Influence Of Damper Winding Number On Reactance And Additon Loss And Temperature Field Of Hydraulic Generator

The damper winding is one of the most important influencing factors of motor start and steady operation in larger hydraulic generator. The damper windings will produce reverse torque to stop the swing of speed in the rotor, when the speed has fluctuated changes in the generator. On the asymmetric operation conditions, the damping windings decrease the electromagnetic torque result from negative sequence rotating magnetic field, the vibration and noise are also reduced accordingly. Therefore, the choice of the number of the damping bars become a important part of research about dynamic-state operation of the generator. In addition, the different numbers of the damping bars, the direct axis synchronous reactance, quadrature axis synchronous reactance, steady state parameters, voltage regulation rate and the regulate of active power and reactive power in the parallel running of the power grid would all have a direct impact.
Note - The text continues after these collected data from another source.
r2SCAN+D3(BJ) run on orthorhombic GaSe3 [Cmcm] finished: calculated band gap = 0.0 eV
evGW@r2SCAN run on tetragonal Na2La2SbCl5 [I4/mmm] finished: calculated band gap = 0.5 eV
DFT (PBEsol) run on cubic Y2V2O7 [Fd-3m], under an applied pressure of 4.5 GPa (remark: doubtful) finished: density of states within about 0.4 eV of the Fermi level = 0.475 states/eV per atom
MS1 run on orthorhombic TaMnNi5Rh [Pmmm], -0.8% uniaxial deformation along [010] finished: magnetic moment = 0.7 μB per atom
OFR2 run on tetragonal Sr6AgIn [I4/mmm], +1.5% uniaxial deformation along [110] finished: density of states within about 0.2 eV of the Fermi level = 1.024 states/eV per atom
mBEEF run on monoclinic Sr4BiBr5 [C2/m] finished: calculated band gap = 1.8 eV
DFT (PBEsol) run on tetragonal HfTiNi2Cu2In2 [P-4m2], P-4m2 configuration, 67% heteroatomic pairs finished: volume = 15 Å³ per atom
PBEsol+SOC run on NdBr3 [Cmcm] finished: largest spin moment on one atom = 2.878 μB, largest orbital moment on one atom, in size = 1.464 μB
rVV10 run on rhombohedral C3I3N3 [R-3c], under an applied pressure of 4.5 GPa finished: hole mass (harmonic mean over directions) = 1.389 m_e
AM05 run on rhombohedral Ga5N2P3 [R3m] (remark: doubtful: it includes the strain energy of another functional's geometry) finished: formation energy = -0.3 eV per atom
r2SCAN+rVV10 run on rhombohedral NiFe [R-3m] (remark: doubtful: it includes the strain energy of another functional's geometry) finished: energy relative to the P42/mmc structure = 88.67 meV/atom
r2SCAN meta-GGA run on Hf3TaSiGe [C2] finished: volume = 18 Å³ per atom
SevenNet-l3i5 (machine-learned potential) run on monoclinic Pd3Si4 [C2/m] finished: shear modulus (Hill average) = 29.79 GPa, Young's modulus (Hill average) = 82.99 GPa, Poisson's ratio (Hill average) = 0.393, longitudinal speed of sound in a polycrystal = 5.168 km/s, transverse speed of sound in a polycrystal = 2.170 km/s, elastic Debye temperature = 288.8 K
RS-DDH run on MgSn2ZnO4 [Imm2] finished: calculated smallest direct gap = 2.977 eV
DFT (PBEsol) run on CdMg2ZnTe4 [Pmm2] finished: static dielectric constant = 10
SevenNet-l3i5 (machine-learned potential) run on orthorhombic Au4Ag3 [Immm] finished: bulk modulus = 117 GPa
rVV10 run on triclinic C6H12N2PdS4 [P-1], under an applied pressure of 6 GPa (remark: doubtful) finished: electron effective mass = 2.21 electron masses
DFT (PBEsol) run on tetragonal YCu4Al2 [I4/mmm] finished: formation energy = -0.4 eV per atom
DFT (PBEsol) run on orthorhombic Mn15Co [Cmmm] (remark: doubtful) finished: longitudinal speed of sound in a polycrystal = 5.119 km/s, transverse speed of sound in a polycrystal = 3.035 km/s, elastic Debye temperature = 456.5 K
r2SCAN meta-GGA run on tetragonal LaIr2AsSi [I4mm] finished: density of states within about 0.2 eV of the Fermi level = 0.350 states/eV per atom
PET-OMat-S (machine-learned potential) run on hexagonal Cr2FeN [P6_3/mmc] finished: bulk modulus = 217 GPa
r2SCAN meta-GGA run on ZrHf2N [P4/nmm] finished: lowest optical phonon at the zone centre (negative if imaginary) = 65.41 cm⁻¹
MVS run on monoclinic ZrW2TaSi4 [C2/m] finished: density of states within about 0.2 eV of the Fermi level = 0.523 states/eV per atom
DFT (PBEsol) run on rhombohedral CdHgZn3Te5 [R3m] finished: electron effective mass = 0.04 electron masses
SCAN0 run on orthorhombic Cu4CdHgSn2Te8 [Amm2], under an applied pressure of 8 GPa finished: calculated smallest direct gap = 1.290 eV
r2SCAN meta-GGA run on rhombohedral SrLaBiZrO6 [R3] finished: calculated band gap = 3.8 eV
revM06 run on tetragonal Mg2Hg3Te5 [I-4m2] finished: calculated band gap = 2.3 eV
HSE06 hybrid DFT run on NiTi [P-3], -1% biaxial strain in the (0001) plane finished: volume = 13 Å³ per atom; vs measured: unstrained NiTi (P-3): volume = 13.66 Å³/atom (diffraction)
MACE-MPA-0 (machine-learned potential) run on MgLa3O [Pm-3m] (remark: without LO-TO splitting) finished: highest zone-center phonon = 215 cm⁻¹
WC run on rhombohedral Sn2Ge2Pb3 [R3m] (remark: doubtful: it includes the strain energy of another functional's geometry) finished: formation energy = 0.2 eV per atom
HSE06 hybrid DFT run on CsCl-type TiCo (remark: doubtful) finished: density of states within about 0.2 eV of the Fermi level = 0.310 states/eV per atom, spin polarisation near the Fermi level = 61.54 %, largest spin moment on one atom = 1.701 μB
PET-OMat-S (machine-learned potential) run on monoclinic Y6Si2PTe3 [C2/m], +1% (001) biaxial strain finished: volume = 27 Å³ per atom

On the steady state of the generator, as the number of the damping bars changes, the additional losses also have some changes. In addition, the influence of damping bar number on generator temperature distribution is studied, which would have a certain significance.In this paper the hydraulic generator in Wuqiangxi power station was taken as an example. According to electromagnetic theory, solved region and mathematical model were given. The Electromagnetic Field of hydraulic generator operating with rated load is analyzed, and the constructions of hydraulic generator with 6 and 8 damping bars in the pole head are comparative studied. Base on the electromagnetic field of hydraulic generator, direct axis synchronous reactance, quadrature axis synchronous reactance and transient reactance of the constructions in steady state is calculated, and the solution is compared to the experimental value. Besides, the additional losses of the structures in load and no-load situation was calculated, in consideration of eddy-current loss in the damping bars the loss distribution is calculated. In the case of loss is calculated, the 3D temperature field is calculated, and some useful conclusions were achieved.